Thursday, June 12, 2014

PCT Diaries - Day 22

It's been two weeks since I last had cell service aside from a brief signal at two high places.

The highest and highlight of those high places was atop Mt. Whitney, the crown of the contiguous USA at 14,505'. 

Some friends (Polar Bear, Beacon and Wild Card) and I decide to summit Whitney for sunrise. There is a trail to the top and we began our 3.5 mile and 4000' ascent from Guitar Lake at 2am. 

This was the view from my tent...

And this is the more famous view from the other side of the mountain (via

A couple other hikers spent the night on the summit, including our crazy Aussie friend who brought along a bottle of rum which tasted pretty good at 6am from the top of the world. 
(L to r: Polar Bear, Solstice, Aussie, Beacon)

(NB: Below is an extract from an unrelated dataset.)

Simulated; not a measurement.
{"formula": "Sr5Ge3", "space_group": "I4/mcm", "property": "vacancy", "of": {"defect": "Ge vacancy", "site": ["Ge", "8h", 0.387, 0.887, 0], "charge": 0}, "method": {"name": "r²SCAN supercell, relaxed in a fixed cell", "program": "dft", "known_error": "In 25 pure metals the vacancy's energy was 0.3 eV from the measured one on average and up to 1.1 eV off; no alloy or metallic compound was checked, and of magnetic compounds only two oxides, whose O vacancies were 0.3 and 0.9 eV too high."}, "notes": ["It is in a supercell of 48 atoms that repeats every 9.8 Å.", "Its cell was run without spin, so no moment was looked for.", "In the compound the chemical potential of Ge is at most its element's, and wherever it is lower, the vacancy costs less by as much.", "An element's sites are numbered in the order in which the structure lists them."], "values": {"formation_energy_with_its_atom_put_in_its_element_eV": 1.9, "the_same_with_no_atom_moved_eV": 2.33, "element_as": "Ge (space group Fd-3m)", "change_of_net_moment_muB": null}, "structure": {"cell": {"a": 8.159, "c": 15.805}, "sites": [["Sr", "4c", 0, 0, 0], ["Sr", "16l", 0.1797, 0.6797, 0.1393], ["Ge", "4a", 0, 0, 0.25], ["Ge", "8h", 0.387, 0.887, 0]], "relaxed_in": "r²SCAN", "starting_structure": "a measured one from the Crystallography Open Database"}, "ground_state": {"method": "r²SCAN", "program": "dft", "energy_above_hull_meV_per_atom": 7, "magnetic_order": "none"}, "notes_on_the_results": {"notes": ["Of the sites that DFT relaxed, the cheapest is Ge2.", "Relaxing moves the nearest atom, Ge, by 0.31 Å inwards.", "A learned potential (PET-OMat) gave DFT its first guesses, and found no other low minimum by pushing the atoms around this vacancy. From the undistorted crystal, DFT reached the same energy. Also relaxed: Ge1, 0.21 eV higher (its largest move is Sr's 0.21 Å). That comparison is only on the relaxation's coarser k-points."]}, "run_times": {"this_property": ["The learned potential PET-OMat, relaxations of a supercell with a vacancy (47 atoms, 2 defect positions): 36 s on 16 vCPUs (Intel Xeon).", "r²SCAN relaxation in a fixed cell, 4 runs (15 k-points): from 24 s (48 atoms, 4 steps) to 50 s (47 atoms, 4 steps) on 16 vCPUs, summing to 2.5 min.", "r²SCAN single point, 4 runs: from 14 s (47 atoms, 15 k-points) to 2.4 min (47 atoms, 90 k-points) on 16 vCPUs, summing to 3.4 min.", "r²SCAN single point (16 atoms, 45 k-points): 29 s on 4 vCPUs (Intel Xeon).", "Together these used 1.7 vCPU-hours.", "Its runs, timed or not, include those on the perfect crystal, but not any shared ones behind its element's energy."]}}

The top of Mt. Whitney is the southern terminus of the 210-mile John Muir Trail which is the reason I'm out here. It begins the stunningly gorgeous hike through the Sierra Nevada mountains including Sequoia, Kings Canyon and Yosemite National Parks. These photos will not do it justice. 

Guitar Lake from where our Mt Whitney hike began...

Wild Card hiking among the Kings Canyon cathedrals...

In the photo below see that notched low point? The one with the little slab of snow in it? You might need to zoom in to see the snow. That's Forrester Pass and we are hiking up and over it. The trail carved out of the near vertical face felt like something out of Lord of the Rings. 

Atop 13,200' Forrester Pass that's me (Cut-Out) on the left, then Beacon, Wild Card and Polar Bear...

Today I write from the town of Lone Pine, CA where I'm picking up a resupply box. 
It was fun to hit the bar last night and my feet are appreciating another full rest day. 
Last nights bar where I watched game four of the Stanley Cup with some Kings fans and had latenight beers with Wild Card, Beacon (both sisters from WI) and Polar Bear (from AK). 

I'm feeling good and getting into the groove. Most days I hike around 20 miles and the next week will be defined by more idyllic mountain scenery and several difficult climbs up and over mountain passes. The passes are tough because the north side of each still has snow. It's important to get to the snow early in the day before it softens up too much. So some logistical planning is required. 

One challenge I'm facing is that my 35-degree sleeping bag isn't really warm enough for the cold mountain nights. Most nights are fine because I'm now sleeping in my tent and wearing many warm layers of clothes to bed. But I've had two nights so far that were a bit too chilly. I'm learning not to camp near water  or in a depression in the land that would collect cold air. Sometimes camp options are simply limited. 

Many hiker faces reflect the ecstatic and exhausted trials of the trail. 
(oldest to newest clockwise from upper left)

That's it for now. Not sure when I'll have communication connection again but it could be another couple weeks.